The mortgage debt deal designed to ease debt service costs to distressed FX loan holders is "a decent compromise" with potentially neutral long-term market implications, London-based analysts said on Friday.
In a research note released to investors in London, Barclays Capital said that even though the government "seems to have been unafraid to pursue unorthodox policies", it likely realized quickly that the issue of FX-indebted households in Hungary was simply "too big" to be solved by a radical policy response, for example a mass conversion of the FX-denominated loans.
Hence, it adopted an approach that "shows its desire to help, but on a limited scale".
Each of the elements is subject to additional rules, designed to contain the scope and associated risks. As a result, the programme does not have strong long-term market implications. Also, it shifts some of the risks associated with FX debt from the household sector to the government and banking sectors, but the fundamental burden from heavy FX indebtedness has not been removed.
Thus, Hungary's macro performance (growth, current account, fiscal) will still determine whether the programme will lead to pressure on government finances - if guarantees are called - or banks' profits and, ultimately, the exchange rate, Barclays Capital said.
The forint has held out well this week, "in our view helped by investor relief that the ... agreement on legacy FX-linked loans contained no major surprises".
The programme does contain "some" surprises, the main of which being a quota system for foreclosures once the blanket moratorium on these lapses on 1 July.

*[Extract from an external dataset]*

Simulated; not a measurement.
{"formula": "Na2NiVF7", "space_group": "Imma", "property": "band gap and magnetic moments under pressure", "method": {"name": "r²SCAN+U (U = 2.4 eV on Ni and 1 eV on V), from cells of slightly less and more volume with the shape and atoms relaxed, at 0 K", "program": "dft", "known_error": "In our tests of r²SCAN on nine mostly stiff crystals without moments, the gap's dE/d ln V was on average 1.0 eV from the measured one and its dE/dP 7 meV per GPa, though a soft crystal's error per GPa can be many times that, and those tests say nothing of a magnet's slopes."}, "notes": ["The remaining notes are on the crystal's structure and ground state.", "In our tests on five chlorides and bromides, the gap in r²SCAN with a U was up to 1.5 eV too narrow. We have tested no fluoride, whose gap may be several eV too narrow.", "r²SCAN+U can choose the wrong magnetic order, or give one to a crystal that really has none."], "caution": "Some of these results are doubtful; see the notes after them.", "structure": {"cell": {"a": 7.221, "b": 10.253, "c": 7.434}, "sites": [["Na", "4a", 0, 0, 0], ["Na", "4c", 0.25, 0.25, 0.25], ["Ni", "4d", 0.25, 0.25, 0.75], ["V", "4b", 0, 0, 0.5], ["F", "4e", 0, 0.25, 0.8518], ["F", "8h", 0, 0.0913, 0.2691], ["F", "16j", 0.2014, 0.1167, 0.5608]], "relaxed_in": "r²SCAN+U (U = 2.4 eV on Ni and 1 eV on V)", "starting_structure": "a calculated one from the Materials Project"}, "values": {"gap_slope_with_pressure_meV_per_GPa": -9.4, "gap_slope_with_log_volume_eV": 0.61, "least_direct_gap_slope_with_log_volume_eV": 0.61, "log_moment_slope_with_log_volume": 0.02, "hydrostatic_bulk_modulus_GPa": 65.0}, "ground_state": {"method": "r²SCAN+U", "program": "dft", "energy_above_hull_meV_per_atom": 7, "band_gap_eV": 1.8, "magnetic_order": "ferrimagnetic"}, "notes_on_the_results": {"notes": ["With 2% less and more volume (steps of 0.02 in ln V), and the shape and atoms relaxed, in the same magnetic order, the pressure changes by +1.36 and −1.24 GPa, which is a bulk modulus of 65.0 GPa. Each 1% of volume changes a by 0.29%, b by 0.29% and c by 0.42%.", "The r²SCAN+U gap changes by −13 meV when squeezed and by +12 meV when stretched, so dE/d ln V is 0.61 eV and dE/dP is −9.4 meV per GPa.", "The gap stays direct, so the least direct gap has nearly the same slope.", "The integral of the spin density's size, which is 0.36 μB per atom, changes by −0.03% when squeezed and by +0.03% when stretched, so d ln m/d ln V is 0.02.", "A slope of under 1 eV in the volume is within the method's error, so even its sign is unsure."]}, "run_times": {"this_property": ["r²SCAN+U relaxation in a fixed cell, 6 runs (22 atoms, 5×5×5 k-mesh, spin-polarised): from 24 s (1 step) to 44 s (4 steps) on 16 vCPUs (AMD EPYC), summing to 3.3 min.", "r²SCAN+U single point with band energies, 3 runs (22 atoms, 5×5×5 k-mesh, spin-polarised): from 15 s (bands at 20 k-points) to 18 s (bands at 21 k-points) on 16 vCPUs, summing to 49 s.", "Together these used 66 vCPU-minutes."]}}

Importantly, however, the programme has categorically ruled out any debt forgiveness, and this may still act as a deterrent to the moral hazard of Hungarian households which could continue servicing their debt potentially opting not to in the hope that there might be some form of debt forgiveness, Barclays Capital said.
The other surprise is that while the ban on euro-linked mortgages will be lifted, the criteria for household eligibility is high, with borrowers required to have an income in euros at least 15 times the minimum wage to be eligible to apply. "We had anticipated that the re-introduction of these mortgages could have positive effects on the HUF ... However, the sums involved could be modest given the new criteria". This means that "the forint will not benefit as much from the positive flow implications from the programme as we had anticipated".